Just enough Greek debt relief to keep IMF on board

by Pierre Briançon


May 25, 2016

The finance ministers of the eurozone early Wednesday agreed on a new set of funding measures for Greece that was bolder than forecast but nonetheless falls way short of the radical steps needed to put Athens on a sound financial path.

One of the package’s most important consequences will be to allow the International Monetary Fund to continue participating in the Greek financial rescue after the Eurogroup of finance ministers agreed on the initial details of a debt-relief program for the cash-strapped country.

The finance ministers’ deal, reached after an 11-hour meeting, was deemed “a major breakthrough” by Eurogroup President and Dutch Finance Minister Jeroen Dijselbloem. But its only certain impact is that it will allow Greece to meet payments due this summer, thanks to the first disbursement of a €7.5 billion loan tranche next month.

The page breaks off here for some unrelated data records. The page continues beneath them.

# Neural-network predictions for real and hypothetical materials (not calculations)

Formula & Space group & System & Functional & Remark & Result \\
\hline
La1 Sb1 Sr1 Te1 & R3m & Y-for-Sr substitution, growth conditions most conducive to defect formation & ML-r²SCAN+rVV10 with HSE06 band edges & further charges may be stable & defect formation energy with EF halfway between the VBM and CBM -0.2 eV \\
Ba3Zr2O7 & I4/mmm & Cl on O's site, in the growth that favours it most & ML-r²SCAN with HSE06 band edges & further charges may be stable & defect formation energy with EF halfway between the VBM and CBM -0.1 eV \\
Hf2 N3 Nb1 O2 & Cmcm & Ta-for-Hf substitution & an ML model of the study of a defect (r²SCAN, against HSE06's band edges) & further charges may be stable & defect formation enthalpy at mid-gap EF under the growth conditions most favourable to the defect -0.1 eV \\
Na8 Nb7 O24 Ta1 & R3 & Zr-for-Ta substitution, growth conditions most conducive to defect formation & ML-r²SCAN with HSE06 band edges & further charges may be stable & defect formation energy with EF halfway between the VBM and CBM 0.5 eV \\
Pd1 Rb1 S4 V1 & I4/mcm & S interstitial & an ML model of the study of a defect (r²SCAN, against HSE06's band edges) & further charges may be stable & defect formation enthalpy at mid-gap EF under the growth conditions most favourable to the defect 1.0 eV \\
S2 Si1 & P-1 & antisite Si on the S sublattice, growth conditions most conducive to defect formation & ML-r²SCAN+rVV10 with HSE06 band edges & further charges may be stable & defect formation energy with EF halfway between the VBM and CBM 2.5 eV \\
Ge1 O5 Sn3 & P21 & As-for-Ge substitution & an ML model of the study of a defect (r²SCAN, against HSE06's band edges, with one trapped carrier's self-interaction removed) & further charges may be stable & defect formation enthalpy at mid-gap EF under the growth conditions most favourable to the defect 1.1 eV \\
Cu2 Mg1 Sn1 Te4 & I-42m & H interstitial, growth conditions most conducive to defect formation & ML-r²SCAN+rVV10 with HSE06 band edges & further charges may be stable & defect formation energy with EF halfway between the VBM and CBM 1.7 eV \\
Bi2 Ca2 Zn1 & Cmc21 & Zn-site vacancy, growth conditions most conducive to defect formation & ML-r²SCAN+rVV10 with HSE06 band edges & further charges may be stable & defect formation energy with EF halfway between the VBM and CBM 0.4 eV \\
CuZnBeSi4BN8 & Pmn21 & Fe on B's site & an ML model of the study of a defect (r²SCAN, against HSE06's band edges) & further charges may be stable & defect formation enthalpy at mid-gap EF under the growth conditions most favourable to the defect 0.2 eV \\
O2 Pd1 & Im-3 & N-for-O substitution, growth conditions most conducive to defect formation & ML-r²SCAN with HSE06 band edges & further charges may be stable & defect formation energy with EF halfway between the VBM and CBM 3.9 eV \\
ordered Mg0.25Zn0.75S & P-4m2 & antisite S on the Mg sublattice, growth conditions most conducive to defect formation & ML-r²SCAN with HSE06 band edges & further charges may be stable & defect formation energy with EF halfway between the VBM and CBM 2.0 eV \\
Y3ScO6 & Ia-3 & interstitial O, in the growth that favours it most & ML-r²SCAN with HSE06 band edges & further charges may be stable & defect formation energy with EF halfway between the VBM and CBM 0.4 eV \\
Ba1 O3 Sn1 & Pm-3m & O-site vacancy, growth conditions most conducive to defect formation & ML-r²SCAN with HSE06 band edges & further charges may be stable & defect formation energy with EF halfway between the VBM and CBM -1.2 eV \\
B4As3P & I-42m & C on P's site, in the growth that favours it most & ML-r²SCAN with HSE06 band edges & further charges may be stable & defect formation energy with EF halfway between the VBM and CBM 1.4 eV \\
AlPoI & Pnma & Mg on Al's site & an ML model of the study of a defect (r²SCAN+rVV10, against HSE06's band edges, with one trapped carrier's self-interaction removed) & further charges may be stable & defect formation enthalpy at mid-gap EF under the growth conditions most favourable to the defect 0.8 eV \\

Beyond that, six years after the Greek debt crisis shook the eurozone to its foundations, a Eurogroup deal may once again be seen as a messy compromise mostly aimed at playing for time. Once again, it can be criticized for skirting the radical decisions that would allow Greece to stand on a firmer footing. And once again, it will be seen as a cynical ploy to avoid those decisions because of electoral politics: in this case, postponing major choices until after the 2017 German elections.